Nothing outside the range is wanted. Repeat exactly the lines below from the one with "When TiTaC2(110) (P4/mmm)" through the one with "We ran WC on".

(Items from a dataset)
******************************
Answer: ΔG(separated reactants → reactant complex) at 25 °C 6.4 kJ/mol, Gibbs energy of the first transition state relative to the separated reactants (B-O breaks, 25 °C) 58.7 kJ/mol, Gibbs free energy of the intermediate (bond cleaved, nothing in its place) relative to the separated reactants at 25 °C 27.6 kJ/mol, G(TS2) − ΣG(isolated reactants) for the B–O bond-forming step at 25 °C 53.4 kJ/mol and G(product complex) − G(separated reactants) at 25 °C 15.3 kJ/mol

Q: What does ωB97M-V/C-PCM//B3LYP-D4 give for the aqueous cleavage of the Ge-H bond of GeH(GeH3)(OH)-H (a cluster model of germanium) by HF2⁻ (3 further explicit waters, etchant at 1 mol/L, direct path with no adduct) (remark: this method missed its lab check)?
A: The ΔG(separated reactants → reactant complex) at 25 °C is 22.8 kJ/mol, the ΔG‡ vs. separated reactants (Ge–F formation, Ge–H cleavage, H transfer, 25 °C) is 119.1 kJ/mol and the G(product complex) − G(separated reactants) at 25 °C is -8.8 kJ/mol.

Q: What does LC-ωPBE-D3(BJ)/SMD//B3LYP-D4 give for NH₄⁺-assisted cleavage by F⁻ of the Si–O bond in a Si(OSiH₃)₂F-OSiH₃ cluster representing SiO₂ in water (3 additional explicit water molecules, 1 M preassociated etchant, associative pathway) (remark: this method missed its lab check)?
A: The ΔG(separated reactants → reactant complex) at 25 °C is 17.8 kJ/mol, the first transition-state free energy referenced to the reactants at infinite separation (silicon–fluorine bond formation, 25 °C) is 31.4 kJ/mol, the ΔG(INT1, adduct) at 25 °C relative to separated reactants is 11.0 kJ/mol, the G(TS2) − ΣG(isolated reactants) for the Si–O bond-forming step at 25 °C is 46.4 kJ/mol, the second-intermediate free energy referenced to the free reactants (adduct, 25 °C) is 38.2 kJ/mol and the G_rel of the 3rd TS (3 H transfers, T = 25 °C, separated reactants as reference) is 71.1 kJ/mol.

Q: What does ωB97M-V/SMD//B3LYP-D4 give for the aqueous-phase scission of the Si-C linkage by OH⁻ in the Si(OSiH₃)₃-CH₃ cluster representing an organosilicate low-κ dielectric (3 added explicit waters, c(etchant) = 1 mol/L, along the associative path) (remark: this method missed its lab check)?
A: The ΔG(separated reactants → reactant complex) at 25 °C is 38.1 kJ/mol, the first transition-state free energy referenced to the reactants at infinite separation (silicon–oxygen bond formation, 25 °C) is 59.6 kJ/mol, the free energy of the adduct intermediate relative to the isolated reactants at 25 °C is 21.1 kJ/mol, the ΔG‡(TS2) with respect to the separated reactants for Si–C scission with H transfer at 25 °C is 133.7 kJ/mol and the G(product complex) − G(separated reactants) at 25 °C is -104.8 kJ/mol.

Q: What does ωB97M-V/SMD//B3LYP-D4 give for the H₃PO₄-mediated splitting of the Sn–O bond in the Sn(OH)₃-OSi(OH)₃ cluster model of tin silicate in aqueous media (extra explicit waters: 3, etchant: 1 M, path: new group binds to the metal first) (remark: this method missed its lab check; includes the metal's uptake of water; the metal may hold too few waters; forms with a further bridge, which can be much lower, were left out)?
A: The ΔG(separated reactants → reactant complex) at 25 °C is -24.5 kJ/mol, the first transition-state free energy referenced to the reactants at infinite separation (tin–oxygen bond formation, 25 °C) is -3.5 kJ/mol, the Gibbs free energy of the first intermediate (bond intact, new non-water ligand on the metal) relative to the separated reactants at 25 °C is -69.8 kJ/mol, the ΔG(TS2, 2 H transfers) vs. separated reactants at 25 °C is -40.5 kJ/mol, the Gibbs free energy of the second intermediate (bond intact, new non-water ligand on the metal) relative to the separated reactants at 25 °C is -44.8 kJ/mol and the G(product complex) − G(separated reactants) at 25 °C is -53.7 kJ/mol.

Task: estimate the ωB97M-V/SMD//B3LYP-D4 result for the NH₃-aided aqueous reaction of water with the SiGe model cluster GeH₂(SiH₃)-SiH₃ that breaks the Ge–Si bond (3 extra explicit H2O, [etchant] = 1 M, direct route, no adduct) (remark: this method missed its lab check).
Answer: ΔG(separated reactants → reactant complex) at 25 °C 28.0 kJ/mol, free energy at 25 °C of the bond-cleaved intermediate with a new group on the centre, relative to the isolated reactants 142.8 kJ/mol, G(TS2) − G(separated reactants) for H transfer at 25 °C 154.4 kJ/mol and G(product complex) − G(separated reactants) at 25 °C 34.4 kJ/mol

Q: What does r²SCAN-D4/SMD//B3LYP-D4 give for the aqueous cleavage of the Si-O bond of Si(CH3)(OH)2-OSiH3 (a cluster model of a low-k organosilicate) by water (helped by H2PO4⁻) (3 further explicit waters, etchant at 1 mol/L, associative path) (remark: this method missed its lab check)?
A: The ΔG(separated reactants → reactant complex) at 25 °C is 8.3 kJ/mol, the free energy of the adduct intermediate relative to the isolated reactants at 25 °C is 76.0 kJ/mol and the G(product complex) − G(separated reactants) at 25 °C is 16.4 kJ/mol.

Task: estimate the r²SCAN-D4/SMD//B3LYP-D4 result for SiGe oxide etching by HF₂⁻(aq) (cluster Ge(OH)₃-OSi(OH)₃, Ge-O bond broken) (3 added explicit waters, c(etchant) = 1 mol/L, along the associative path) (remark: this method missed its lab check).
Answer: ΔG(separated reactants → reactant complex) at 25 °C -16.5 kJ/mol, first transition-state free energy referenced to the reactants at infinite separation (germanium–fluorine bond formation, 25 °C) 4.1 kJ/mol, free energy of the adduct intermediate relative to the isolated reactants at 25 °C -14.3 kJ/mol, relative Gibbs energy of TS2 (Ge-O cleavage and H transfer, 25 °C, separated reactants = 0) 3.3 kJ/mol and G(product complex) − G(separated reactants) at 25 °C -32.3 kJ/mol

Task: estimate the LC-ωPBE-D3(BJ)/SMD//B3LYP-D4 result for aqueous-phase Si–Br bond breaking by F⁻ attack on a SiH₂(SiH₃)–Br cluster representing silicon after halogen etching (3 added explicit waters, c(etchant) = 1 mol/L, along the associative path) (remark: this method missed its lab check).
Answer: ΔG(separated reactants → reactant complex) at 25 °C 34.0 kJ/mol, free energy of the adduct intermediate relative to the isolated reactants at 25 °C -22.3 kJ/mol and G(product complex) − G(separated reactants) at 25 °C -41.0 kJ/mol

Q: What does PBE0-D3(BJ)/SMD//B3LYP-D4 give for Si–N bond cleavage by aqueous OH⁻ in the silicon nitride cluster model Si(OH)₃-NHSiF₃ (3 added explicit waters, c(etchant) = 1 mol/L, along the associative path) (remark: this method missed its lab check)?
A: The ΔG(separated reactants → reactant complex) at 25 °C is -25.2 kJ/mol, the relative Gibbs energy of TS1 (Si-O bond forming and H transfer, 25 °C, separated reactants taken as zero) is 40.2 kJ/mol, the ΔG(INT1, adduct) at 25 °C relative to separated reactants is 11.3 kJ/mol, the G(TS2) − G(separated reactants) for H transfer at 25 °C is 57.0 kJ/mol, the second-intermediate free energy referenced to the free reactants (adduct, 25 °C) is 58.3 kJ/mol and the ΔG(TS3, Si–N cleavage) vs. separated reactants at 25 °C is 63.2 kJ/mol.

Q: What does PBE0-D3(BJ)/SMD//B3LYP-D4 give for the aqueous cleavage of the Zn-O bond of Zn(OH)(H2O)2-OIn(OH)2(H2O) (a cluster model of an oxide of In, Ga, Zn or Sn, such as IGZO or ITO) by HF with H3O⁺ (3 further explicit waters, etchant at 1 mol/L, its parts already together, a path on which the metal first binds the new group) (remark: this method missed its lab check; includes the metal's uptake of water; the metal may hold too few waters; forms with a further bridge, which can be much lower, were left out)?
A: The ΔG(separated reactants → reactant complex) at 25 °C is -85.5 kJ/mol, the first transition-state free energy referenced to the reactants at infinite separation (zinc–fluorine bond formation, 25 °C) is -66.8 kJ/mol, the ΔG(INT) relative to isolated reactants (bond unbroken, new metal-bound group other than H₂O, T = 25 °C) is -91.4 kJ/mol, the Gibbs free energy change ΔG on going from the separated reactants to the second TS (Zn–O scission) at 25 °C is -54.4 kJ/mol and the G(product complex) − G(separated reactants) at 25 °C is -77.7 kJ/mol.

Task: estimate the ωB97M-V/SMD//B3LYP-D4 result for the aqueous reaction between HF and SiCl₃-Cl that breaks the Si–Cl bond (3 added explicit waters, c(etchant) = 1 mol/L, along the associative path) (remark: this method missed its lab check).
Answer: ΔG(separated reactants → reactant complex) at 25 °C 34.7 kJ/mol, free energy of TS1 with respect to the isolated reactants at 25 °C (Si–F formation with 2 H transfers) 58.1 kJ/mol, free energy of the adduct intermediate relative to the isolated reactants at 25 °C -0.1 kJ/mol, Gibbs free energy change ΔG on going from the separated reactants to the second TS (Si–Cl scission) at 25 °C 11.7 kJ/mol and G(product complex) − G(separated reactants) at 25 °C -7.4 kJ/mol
******************************
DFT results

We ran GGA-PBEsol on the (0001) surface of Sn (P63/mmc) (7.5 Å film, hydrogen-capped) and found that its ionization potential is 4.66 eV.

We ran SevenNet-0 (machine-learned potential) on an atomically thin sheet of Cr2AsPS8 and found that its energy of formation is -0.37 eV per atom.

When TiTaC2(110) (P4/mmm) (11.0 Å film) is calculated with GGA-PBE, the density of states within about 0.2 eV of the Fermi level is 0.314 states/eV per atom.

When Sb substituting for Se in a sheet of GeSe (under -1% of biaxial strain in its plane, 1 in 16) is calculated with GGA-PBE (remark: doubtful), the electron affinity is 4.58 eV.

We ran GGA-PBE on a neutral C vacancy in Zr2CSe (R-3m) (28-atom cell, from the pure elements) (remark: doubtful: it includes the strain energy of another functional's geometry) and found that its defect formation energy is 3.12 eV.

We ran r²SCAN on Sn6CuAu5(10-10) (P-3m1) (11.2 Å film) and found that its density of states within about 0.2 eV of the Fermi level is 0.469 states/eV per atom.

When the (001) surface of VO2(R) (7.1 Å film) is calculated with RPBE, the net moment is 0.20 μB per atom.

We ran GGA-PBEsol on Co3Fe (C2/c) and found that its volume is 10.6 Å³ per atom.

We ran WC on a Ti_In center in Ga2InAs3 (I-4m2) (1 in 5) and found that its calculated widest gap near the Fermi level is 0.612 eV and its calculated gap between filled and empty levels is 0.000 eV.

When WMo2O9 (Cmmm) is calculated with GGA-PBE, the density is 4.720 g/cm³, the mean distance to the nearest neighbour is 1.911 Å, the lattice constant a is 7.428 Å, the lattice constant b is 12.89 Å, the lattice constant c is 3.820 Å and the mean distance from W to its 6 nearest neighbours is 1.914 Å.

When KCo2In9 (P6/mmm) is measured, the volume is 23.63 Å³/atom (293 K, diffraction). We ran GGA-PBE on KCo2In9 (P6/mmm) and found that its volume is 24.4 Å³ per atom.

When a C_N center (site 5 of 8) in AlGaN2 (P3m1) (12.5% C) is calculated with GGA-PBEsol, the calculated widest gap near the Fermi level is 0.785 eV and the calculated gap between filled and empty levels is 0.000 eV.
******************************
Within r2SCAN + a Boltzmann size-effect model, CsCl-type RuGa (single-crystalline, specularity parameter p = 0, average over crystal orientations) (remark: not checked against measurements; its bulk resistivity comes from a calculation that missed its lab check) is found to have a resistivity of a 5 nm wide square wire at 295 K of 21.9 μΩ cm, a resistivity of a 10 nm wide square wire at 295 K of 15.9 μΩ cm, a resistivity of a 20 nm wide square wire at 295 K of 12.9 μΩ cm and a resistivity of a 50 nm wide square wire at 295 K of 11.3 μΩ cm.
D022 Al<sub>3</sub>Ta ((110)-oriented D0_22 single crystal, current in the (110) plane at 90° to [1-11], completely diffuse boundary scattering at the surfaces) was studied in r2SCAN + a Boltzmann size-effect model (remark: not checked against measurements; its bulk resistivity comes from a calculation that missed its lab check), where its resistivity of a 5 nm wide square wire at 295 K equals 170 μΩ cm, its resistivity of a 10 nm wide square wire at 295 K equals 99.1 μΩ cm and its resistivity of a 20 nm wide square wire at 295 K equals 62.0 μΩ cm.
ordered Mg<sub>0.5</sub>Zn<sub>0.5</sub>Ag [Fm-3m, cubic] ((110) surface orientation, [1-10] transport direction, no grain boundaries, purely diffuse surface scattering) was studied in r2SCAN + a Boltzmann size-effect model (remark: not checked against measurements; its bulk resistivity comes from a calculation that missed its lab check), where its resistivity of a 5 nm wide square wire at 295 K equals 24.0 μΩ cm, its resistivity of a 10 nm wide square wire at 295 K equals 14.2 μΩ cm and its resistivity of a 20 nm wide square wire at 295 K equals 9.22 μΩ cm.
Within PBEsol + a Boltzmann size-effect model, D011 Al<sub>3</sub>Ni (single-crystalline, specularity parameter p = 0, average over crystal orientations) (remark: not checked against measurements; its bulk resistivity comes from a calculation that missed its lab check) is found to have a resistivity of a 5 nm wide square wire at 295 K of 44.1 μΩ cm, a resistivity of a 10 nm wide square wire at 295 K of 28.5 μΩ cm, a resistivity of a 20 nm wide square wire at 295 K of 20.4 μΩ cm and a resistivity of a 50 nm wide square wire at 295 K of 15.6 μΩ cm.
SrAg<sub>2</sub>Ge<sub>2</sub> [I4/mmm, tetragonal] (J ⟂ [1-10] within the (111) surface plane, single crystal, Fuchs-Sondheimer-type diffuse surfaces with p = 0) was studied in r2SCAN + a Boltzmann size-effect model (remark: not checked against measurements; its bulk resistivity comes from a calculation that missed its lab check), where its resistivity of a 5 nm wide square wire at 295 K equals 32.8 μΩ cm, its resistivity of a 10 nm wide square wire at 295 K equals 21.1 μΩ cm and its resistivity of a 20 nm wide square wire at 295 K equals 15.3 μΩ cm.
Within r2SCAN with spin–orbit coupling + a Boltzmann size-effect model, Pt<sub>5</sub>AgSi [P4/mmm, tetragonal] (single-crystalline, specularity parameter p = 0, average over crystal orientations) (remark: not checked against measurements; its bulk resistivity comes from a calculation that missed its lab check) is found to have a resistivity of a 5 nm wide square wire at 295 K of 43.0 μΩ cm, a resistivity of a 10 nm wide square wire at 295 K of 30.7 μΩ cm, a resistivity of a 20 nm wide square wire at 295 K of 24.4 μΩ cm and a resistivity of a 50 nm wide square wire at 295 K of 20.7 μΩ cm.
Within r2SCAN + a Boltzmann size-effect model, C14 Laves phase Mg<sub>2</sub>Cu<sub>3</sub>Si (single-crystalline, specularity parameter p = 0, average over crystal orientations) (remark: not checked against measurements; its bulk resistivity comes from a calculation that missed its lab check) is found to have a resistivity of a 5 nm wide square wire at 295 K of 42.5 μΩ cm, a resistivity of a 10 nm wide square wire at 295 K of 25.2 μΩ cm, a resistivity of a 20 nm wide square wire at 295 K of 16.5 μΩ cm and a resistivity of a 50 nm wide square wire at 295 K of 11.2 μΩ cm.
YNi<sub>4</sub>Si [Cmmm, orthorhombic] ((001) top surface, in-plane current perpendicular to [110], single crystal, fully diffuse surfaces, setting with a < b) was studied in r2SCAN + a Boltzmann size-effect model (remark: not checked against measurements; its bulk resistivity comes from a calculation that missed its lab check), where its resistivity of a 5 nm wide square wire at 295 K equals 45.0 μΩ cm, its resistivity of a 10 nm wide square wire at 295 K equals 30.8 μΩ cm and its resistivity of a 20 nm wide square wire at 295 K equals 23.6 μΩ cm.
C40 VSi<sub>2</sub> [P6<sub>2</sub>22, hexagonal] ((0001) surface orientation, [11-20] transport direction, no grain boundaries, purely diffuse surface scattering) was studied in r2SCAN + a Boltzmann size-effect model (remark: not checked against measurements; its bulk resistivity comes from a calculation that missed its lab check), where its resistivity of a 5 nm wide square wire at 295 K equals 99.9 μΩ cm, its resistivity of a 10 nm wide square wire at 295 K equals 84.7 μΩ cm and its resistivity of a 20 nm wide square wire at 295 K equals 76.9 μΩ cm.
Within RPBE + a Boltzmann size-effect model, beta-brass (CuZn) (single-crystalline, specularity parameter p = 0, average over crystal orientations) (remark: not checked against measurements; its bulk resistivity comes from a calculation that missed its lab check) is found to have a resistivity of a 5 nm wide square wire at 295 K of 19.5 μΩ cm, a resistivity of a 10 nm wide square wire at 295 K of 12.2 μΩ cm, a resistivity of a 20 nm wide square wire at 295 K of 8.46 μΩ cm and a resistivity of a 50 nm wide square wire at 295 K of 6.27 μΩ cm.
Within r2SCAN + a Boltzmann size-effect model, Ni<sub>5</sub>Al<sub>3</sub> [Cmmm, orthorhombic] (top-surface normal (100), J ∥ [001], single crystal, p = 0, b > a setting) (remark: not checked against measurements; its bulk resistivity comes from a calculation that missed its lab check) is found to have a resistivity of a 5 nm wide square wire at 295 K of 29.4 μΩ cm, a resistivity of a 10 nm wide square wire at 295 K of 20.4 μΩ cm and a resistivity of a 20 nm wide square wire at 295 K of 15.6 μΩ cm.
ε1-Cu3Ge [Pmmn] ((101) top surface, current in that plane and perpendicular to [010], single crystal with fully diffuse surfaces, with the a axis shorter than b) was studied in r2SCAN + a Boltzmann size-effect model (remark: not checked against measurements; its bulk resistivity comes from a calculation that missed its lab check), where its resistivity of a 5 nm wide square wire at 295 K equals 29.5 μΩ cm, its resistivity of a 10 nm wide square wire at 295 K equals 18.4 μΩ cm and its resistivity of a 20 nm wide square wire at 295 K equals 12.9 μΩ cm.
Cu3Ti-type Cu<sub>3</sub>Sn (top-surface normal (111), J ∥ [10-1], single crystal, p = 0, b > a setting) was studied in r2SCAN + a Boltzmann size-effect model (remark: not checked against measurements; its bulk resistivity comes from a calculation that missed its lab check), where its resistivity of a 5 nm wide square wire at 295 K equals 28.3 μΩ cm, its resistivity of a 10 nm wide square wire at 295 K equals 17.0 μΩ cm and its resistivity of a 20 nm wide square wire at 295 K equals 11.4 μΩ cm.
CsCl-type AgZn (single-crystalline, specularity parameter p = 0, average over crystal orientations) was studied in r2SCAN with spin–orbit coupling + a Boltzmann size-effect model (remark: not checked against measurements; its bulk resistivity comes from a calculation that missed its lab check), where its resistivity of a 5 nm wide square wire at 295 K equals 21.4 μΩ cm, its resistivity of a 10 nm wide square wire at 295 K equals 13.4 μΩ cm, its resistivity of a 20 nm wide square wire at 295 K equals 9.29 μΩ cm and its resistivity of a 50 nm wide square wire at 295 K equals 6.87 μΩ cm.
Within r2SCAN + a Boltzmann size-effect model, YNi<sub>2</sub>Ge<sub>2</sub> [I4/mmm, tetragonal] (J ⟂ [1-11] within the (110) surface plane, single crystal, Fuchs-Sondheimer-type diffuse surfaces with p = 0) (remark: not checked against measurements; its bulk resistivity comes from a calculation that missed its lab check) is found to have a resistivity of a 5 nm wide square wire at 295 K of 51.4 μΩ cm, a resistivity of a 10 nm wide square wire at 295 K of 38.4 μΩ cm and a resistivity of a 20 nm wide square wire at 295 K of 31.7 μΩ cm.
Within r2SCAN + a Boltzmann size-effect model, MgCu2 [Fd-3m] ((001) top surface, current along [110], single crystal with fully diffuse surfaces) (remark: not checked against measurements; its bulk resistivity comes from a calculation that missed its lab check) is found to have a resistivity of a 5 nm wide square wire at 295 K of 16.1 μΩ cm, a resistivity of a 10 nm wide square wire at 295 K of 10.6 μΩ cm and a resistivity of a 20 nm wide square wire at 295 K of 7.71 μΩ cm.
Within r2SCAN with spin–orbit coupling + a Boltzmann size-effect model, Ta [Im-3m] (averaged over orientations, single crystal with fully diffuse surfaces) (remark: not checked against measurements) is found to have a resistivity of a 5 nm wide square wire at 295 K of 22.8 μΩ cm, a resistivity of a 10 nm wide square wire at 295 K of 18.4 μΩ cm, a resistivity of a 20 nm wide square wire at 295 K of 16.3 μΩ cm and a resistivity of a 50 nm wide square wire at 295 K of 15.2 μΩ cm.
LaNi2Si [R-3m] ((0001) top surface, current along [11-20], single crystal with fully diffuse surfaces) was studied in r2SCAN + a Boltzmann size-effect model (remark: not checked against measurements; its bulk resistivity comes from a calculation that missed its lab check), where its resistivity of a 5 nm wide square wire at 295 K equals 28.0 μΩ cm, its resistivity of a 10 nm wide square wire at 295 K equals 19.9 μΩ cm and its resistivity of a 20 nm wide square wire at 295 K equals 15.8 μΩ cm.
******************************
Task result:
When TiTaC2(110) (P4/mmm) (11.0 Å film) is calculated with GGA-PBE, the density of states within about 0.2 eV of the Fermi level is 0.314 states/eV per atom.

When Sb substituting for Se in a sheet of GeSe (under -1% of biaxial strain in its plane, 1 in 16) is calculated with GGA-PBE (remark: doubtful), the electron affinity is 4.58 eV.

We ran GGA-PBE on a neutral C vacancy in Zr2CSe (R-3m) (28-atom cell, from the pure elements) (remark: doubtful: it includes the strain energy of another functional's geometry) and found that its defect formation energy is 3.12 eV.

We ran r²SCAN on Sn6CuAu5(10-10) (P-3m1) (11.2 Å film) and found that its density of states within about 0.2 eV of the Fermi level is 0.469 states/eV per atom.

When the (001) surface of VO2(R) (7.1 Å film) is calculated with RPBE, the net moment is 0.20 μB per atom.

We ran GGA-PBEsol on Co3Fe (C2/c) and found that its volume is 10.6 Å³ per atom.

We ran WC on a Ti_In center in Ga2InAs3 (I-4m2) (1 in 5) and found that its calculated widest gap near the Fermi level is 0.612 eV and its calculated gap between filled and empty levels is 0.000 eV.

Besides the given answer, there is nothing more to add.